The actual content folder lives on the server and I can edit it through the admin interface or I can upload txt files directly on the server.

But the GitHub step is totally optional and the cms also has a zero installation meaning you literally grab the content, plop it into the root of the server and the site is running

There is nothing wrong. And I’m fine with people doing it. I just don’t get it :smile:

I see SSGs often recommended and I think in most situations, especially for non devs, to be one of the worst possible tools to build something simple.

What if you update your machine? Does everything still works just fine? Because last time I used similar tools (and it’s been a few years) it was a pain in the ass. I update my Mac and all of a sudden half the things are broken because something got updated at the OS level

Updates aren’t a huge concern because my home server runs Oracle Linux, a free RHEL clone with fairly long term support. If my version of Jekyll and related gems stop working with the system’s Ruby, I’m fairly confident I could recreate the environment in a container. Most of my other applications are already running via Podman.

Oh ok so you have everything fairly under control. Make sense then. Because as I said last time I tried a few of these it was madness. So much time wasted chasing weird errors around.

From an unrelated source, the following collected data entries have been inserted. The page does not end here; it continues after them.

Surrogate-model predictions for possibly hypothetical materials (not simulated directly):

KMnO2 (potassium manganese oxide) [Cmcm, orthorhombic], (010) face
functional: ML-r²SCAN
ionization potential (IP): 2.57 eV

Bi3Pt on amorphous ZrO2
functional: ML-r²SCAN
remark: a learned potential made the glass; this method failed a lab check
effective gate work function φm,eff: 4.32 eV

film of β-W(100) on Sr2Sn(001)
functional: ML-r2SCAN+rVV10 with HSE06 band edges
remark: this method failed a lab check
n-type Schottky barrier height: 0.38 eV

Ti18Ge3IrRu2 [Immm, orthorhombic]
functional: ML-r²SCAN
formation energy: -0.44 eV atom⁻¹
CuAgBiSbO6(11-20) surface in #156 was studied in ML-r²SCAN+U, where its surface energy γ equals 0.69 J/m2.
Mn3Ni6PdPt2 in #156 was studied in ML-r2SCAN, where its enthalpy of formation equals -0.25 eV atom⁻¹.
Si0.53Al0.47O0.335N0.953 glass was studied in ML-r²SCAN with HSE06's shift (remark: a learned potential made the glass; this method failed a lab check), where its estimated optical gap E_opt from Tauc extrapolation equals 4.66 eV.
K3PaTe4 in #65 was studied in ML-HSE06, where its estimated E_gap equals 1.52 eV.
* CsMnInCl6 (P312), at 300 K: ML-r2SCAN+U+rVV10 lattice thermal conductivity κ_pure of isotopically pure material 0.80 W/(m·K)
* Ir (#225), dilute-limit Nb incorporation: ML-r²SCAN solution energy E_sol (elemental solute reference) -2.17 eV
* Au2BaGa2 (#11): ML-r2SCAN+rVV10 heat of formation -0.63 eV per atom
* Cl5F10Mo3 (#15): ML-HSE high-frequency dielectric constant ε_∞ 3.03
* ordered Na1.5Li0.5CdTe0.5S1.5 (#72): ML-r2SCAN+rVV10 m_e* 0.262 m0
* RuSc4Zr (#123), pair of Zr_Ru and Ru_Zr antisite defects, charge: 0: ML-r²SCAN energy cost of swapping two nearby atoms 0.87 eV
* amorphous Ti77Ta16Si7 oxide: ML-HSE (remark: a learned potential made the glass) predicted band gap E_g including band-tail states 3.94 eV
* O7Tl2U2 (#12): ML-r2SCAN, with HSE06's ε∞ static dielectric constant ε_0 18.8
* Bi7As9O24 (P1): ML-r²SCAN m_e* 1.69 m0
* a-Ge39Si8Sb12Te6Se35 (at.%): ML-r2SCAN+D3 (remark: a learned potential made the glass) predicted E_g (without band tails) 1.25 eV
* MgCa2Te3 (P-3m1), at 300 K: ML-r2SCAN+rVV10 lattice thermal conductivity κ_pure of isotopically pure material 3.5 W/(m·K)
* cubic NbRh3 (100) deposited on tetragonal SrWO4 (001): ML-r2SCAN+rVV10 with HSE06 band edges (remark: this method failed a lab check) Schottky barrier height for electrons 1.38 eV
* Mo2S6SeTi (#21): ML-HSE high-frequency dielectric constant ε_∞ 10.4
* TiN(001) on B-ended NbB2(0001) (aluminium diboride structure): ML-r2SCAN+rVV10 (remark: this method failed a lab check) reversible work per unit area to separate the interface into two free surfaces 2.32 J m⁻²
* interface of In0.125Al0.1875Ga0.6875Sb with In0.5Al0.5As0.4375Sb0.5625 (substrate: InAs(110)): ML-HSE06 with spin–orbit coupling (remark: this method failed a lab check) valence band lineup (first layer measured from the second layer) 0.43 eV
* AgS2 (#205): ML-r²SCAN modulus of rigidity 22.3 GPa
* Al (100)/1L-BiOBr junction: ML-r2SCAN+rVV10 with HSE06 band edges (remark: this method failed a lab check) Schottky barrier height for electrons -0.30 eV
* LaS6SbTi (#1): ML-DD-r2SCANH with spin-orbit coupling predicted band gap 1.58 eV
* NaO6VW (#9): ML-r²SCAN high-frequency dielectric constant ε_∞ 4.74
* Ruddlesden–Popper BaIn2La2O7, Cl-on-O substitution (ClO), Δμ at the growth limit of lowest defect ΔH_f: ML-r2SCAN with HSE06 band edges (remark: further charges may be stable) energy of defect formation with the Fermi level at the gap centre 1.49 eV
* orthorhombic HfSi2 (010) deposited on cubic LaAlO3 (110): ML-r2SCAN+rVV10 with HSE06 band edges (remark: this method failed a lab check) Schottky barrier height for electrons 0.69 eV
* NiSi2 (111)/1L-SnSe junction: ML-r2SCAN+rVV10 W_ad (unrelaxed) 0.98 J m⁻²
* amorphous In0.7Nb0.3O1.8 on monolayer MoS2: ML-r2SCAN with hybrid band edges (remark: a learned potential made the glass; this method failed a lab check) conduction-band offset ΔE_c (insulator relative to the semiconductor) -0.01 eV
* AlLi5Te4 (#59), (101) surface: ML-r2SCAN+rVV10 ionization potential 4.98 eV
* CrMg32Pt28Si3Sn15 (#63): ML-GGA-PBEsol room-temperature resistivity 25.0 μΩ-cm
* film of Ir2Si on SiGe (110): ML-r²SCAN energy per unit interface area 0.08 J m⁻²
* Fm-3m Pt(111) on Pmc21 AlGaN2(010) [wurtzite (10-10)]: ML-r2SCAN+rVV10 with HSE06 band edges (remark: this method failed a lab check) Schottky barrier height for electrons 2.47 eV
* AlBa2LaO5 (#69), (010) surface: ML-r²SCAN ionization potential 3.39 eV
* hexagonal WS2 (0001)/cubic AlSb (111)B heterojunction: ML-r2SCAN+rVV10 with HSE06 band edges valence band lineup (film measured from the substrate) -0.78 eV
* Pt2ZrSn (Fm-3m): ML-GGA-PBEsol heat of formation -0.79 eV per atom
* cubic NaCl (110) with an orthorhombic NiB (010) overlayer: ML-r2SCAN+rVV10 (remark: this method failed a lab check) work per unit area to separate the interface into two free surfaces 0.44 J m⁻²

Values estimated by a neural network for real and hypothetical materials.

compound  theory  work function of Ti5Se4 minus that of Sn [eV]
film of tetragonal Ti5Se4(110) on tetragonal Sn(110)  ML-r2SCAN+rVV10  -0.97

Estimates, from a fitted model

For each compound: ML-estimated band gap [electron-volts]; ML-estimated modulus of rigidity [GPa]
Mn0.75Cu0.25F2 = 4.72, 31
CsPb0.34Sn0.66I3 = 1.30, 7.4
Ca2YPO6 = 6.33, 66
CeZn4Co5PdO15 = 1.31, 74
Na2Sr2(SO4)3 = 7.45, 24
GeSb1.2Bi0.8Te4 = 0.28, 20
InBiS3 = 1.39, 21
BaBiCuS3 = 1.28, 24
Sm3Eu(SeO)3 = 1.25, 37
LiAlP2O7 = 8.44, 63
Rb0.4Cs0.6F = 9.78, 11
ReBr0.62Cl2.48 = 1.82, 6.8
In0.7Ga1.3O3 = 3.80, 76
Sn0.8Ca0.2S = 1.20, 24
Ni0.98Nb0.02O = 3.74, 90
P2_1/m Y1.4Sc0.6S3 = 2.16, 34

baddeleyite-structured ZrO2 (−111)/CuAu (101) interface by ML-r²SCAN+rVV10 with HSE06 band edges -> n-SBH 1.7 eV
KCl (110)/Zr (0001) interface by ML-r²SCAN+rVV10 with HSE06 band edges -> n-SBH 1.4 eV
SrHfO3 (001)/CuPd (110) interface by ML-r²SCAN+rVV10 with HSE06 band edges -> n-SBH 2.6 eV
MgCO3 (10−14)/Sn (100) interface by ML-r²SCAN+rVV10 with HSE06 band edges -> n-SBH 2.7 eV
AlF3 (10−10)/Au (111) interface by ML-r²SCAN+rVV10 with HSE06 band edges -> n-SBH 2.9 eV
LaOBr (001)/Cr (110) interface by ML-r²SCAN+rVV10 with HSE06 band edges -> n-SBH 1.2 eV
LiF (110)/Zr (0001) interface by ML-r²SCAN+rVV10 with HSE06 band edges -> n-SBH 4.6 eV
CaSnO3 (001)/Ir (111) interface by ML-r²SCAN+rVV10 with HSE06 band edges -> n-SBH 1.2 eV
PbF2 (111)/Ag (001) interface by ML-r²SCAN+rVV10 with HSE06 band edges -> n-SBH 2.1 eV
KBr (001)/Hf (0001) interface by ML-r²SCAN+rVV10 with HSE06 band edges -> n-SBH 1.4 eV
BaO-terminated BaTiO3 (001)/La (001) interface by ML-r²SCAN+rVV10 with HSE06 band edges -> n-SBH 0.0 eV
Si2N2O (010)/Cu (111) interface by ML-r²SCAN+rVV10 with HSE06 band edges -> n-SBH 4.2 eV
Ir(111) on MgWO4(−111) (wolframite structure) by ML-r²SCAN+rVV10 with HSE06 band edges -> n-SBH 1.3 eV
MgTiO3 (0001)/Sb (0001) interface by ML-r²SCAN+rVV10 with HSE06 band edges -> n-SBH 3.0 eV
V(110) on SiO2(001) (α-cristobalite structure) by ML-r²SCAN+rVV10 with HSE06 band edges -> n-SBH 2.9 eV
ThO2 (110)/Pd (001) interface by ML-r²SCAN+rVV10 with HSE06 band edges -> n-SBH 3.7 eV
In(101) on Ca-ended CaTiO3(010) (orthorhombic perovskite structure) by ML-r²SCAN+rVV10 with HSE06 band edges -> n-SBH 0.7 eV
Sc2Si2O7 (111)/In (101) interface by ML-r²SCAN+rVV10 with HSE06 band edges -> n-SBH 1.9 eV
β-silicon nitride-structured Si3N4 (10−10)/CuPd (110) interface by ML-r²SCAN+rVV10 with HSE06 band edges -> n-SBH 3.9 eV
Li3PO4 (010)/Ni (001) interface by ML-r²SCAN+rVV10 with HSE06 band edges -> n-SBH 4.1 eV
ZnAl2O4 (001)/CuPd (110) interface by ML-r²SCAN+rVV10 with HSE06 band edges -> n-SBH 2.9 eV
Si-terminated La2SiO5 (010)/Ag (001) interface by ML-r²SCAN+rVV10 with HSE06 band edges -> n-SBH 2.3 eV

it isn’t that bad if you just treat it like building html, especially statically. the templating still provides benefits, and the build step makes it flexible to have all the modularization work on static hosts like neocities and so on. static sites also tend to be more beneficial on the user side, with fast loads and all.

the cms you use in effect does server-side rendering, which isn’t actually that far removed as a concept. i could actually use astro that way if i had a server to deploy it on.

It does yes. And as I said, throw a cache in front and the performance is not all that different from serving static html. But the benefit is that you’re not tied to the SSGs build process and once the site is done you can focus on the content and that can be done anywhere. I don’t need to have access to my CLI to post something. Or have direct access to my server.

But you’re absolutely right that this is obviously not an option if one only has access to a limited hosting space. In those situations SSGs are awesome.

yea, i’m not opposed to SSR whatsoever. SSR and SSG both emerged in the modern webdev space as a solution to the problem of everyone doing client-side rendering because frameworks like React became trendy, which made the web slower and clunkier to use. [granted, PHP has been there all along, but it was deemed unfashionable and too many people shot themselves in the foot by making everything an SPA, so it kind of resulted in the reinventing of the wheel, but at least the tooling i use actually feels nice so i can’t exactly complain that they saw the light eventually]

[tbh there was no point in arguing about all this]

Yeah the whole SSR was such a weird thing to see “evolve” considering it was the standard for a long time before someone decided that we had to do things differently only to then go full circle and now we’re back on rendering things on the server again. But that’s just how things go I guess.

well, you can mix and match now, i guess. one of the selling points of astro is that you can also plug a frontend library into it to do dynamic stuff with it [something i haven’t used at all so far], so, in theory, you can have it pre-build static parts that don’t need updates, serve the site on a backend that builds/injects dynamic stuff on-demand, and then also provide client-side niceties the frontend libraries are good at, all packaged into a mainstream webdev-friendly software stack.

for me, the default templates with pre-rendering work just fine for my purposes, and i can also process my website to hell and back for maximum performance. my personal website is for entertaining my personal brain worms.

Ok, now, all that is obviously neat. But you can see why offering that as an option to someone who’s not a dev is a non starter and that’s basically what the article linked here was about.

And that’s also why I always found SSGs to be a niche tool. They require too much knowledge even to simply operate. Anyway, this is a fun discussion, thank you :slight_smile:

Also, since I mentioned this yesterday but I was already in bed, this is how it looks like on the backend side:

Screenshot 2024-12-25 at 8.01.22 AM

Conceptually very similar to yours as I said.

Ooooh my gosh I agree so much with this person about the way SSG’s work. I already code a lot of stuff by hand and SSG’s feel like a step backward compared to that, they don’t actually feel ‘easier’. The way SSG’s get pushed is really annoying and the people that push them the hardest don’t seem to get how obtuse those systems can be.

Inevitably every time I bring up the problem with the lack of WYSIWYG html composers and how that’s a genuine detriment to the web economy as a whole, someone will bring up SSG’s as though they’re a suitable replacement. they are so very not.

https://armaina.dreamwidth.org/802881.html

Made a blog post about that some time ago where I listed what was available and their features and it really shows just how… depressing the sphere of WYSIWYG html editors, is.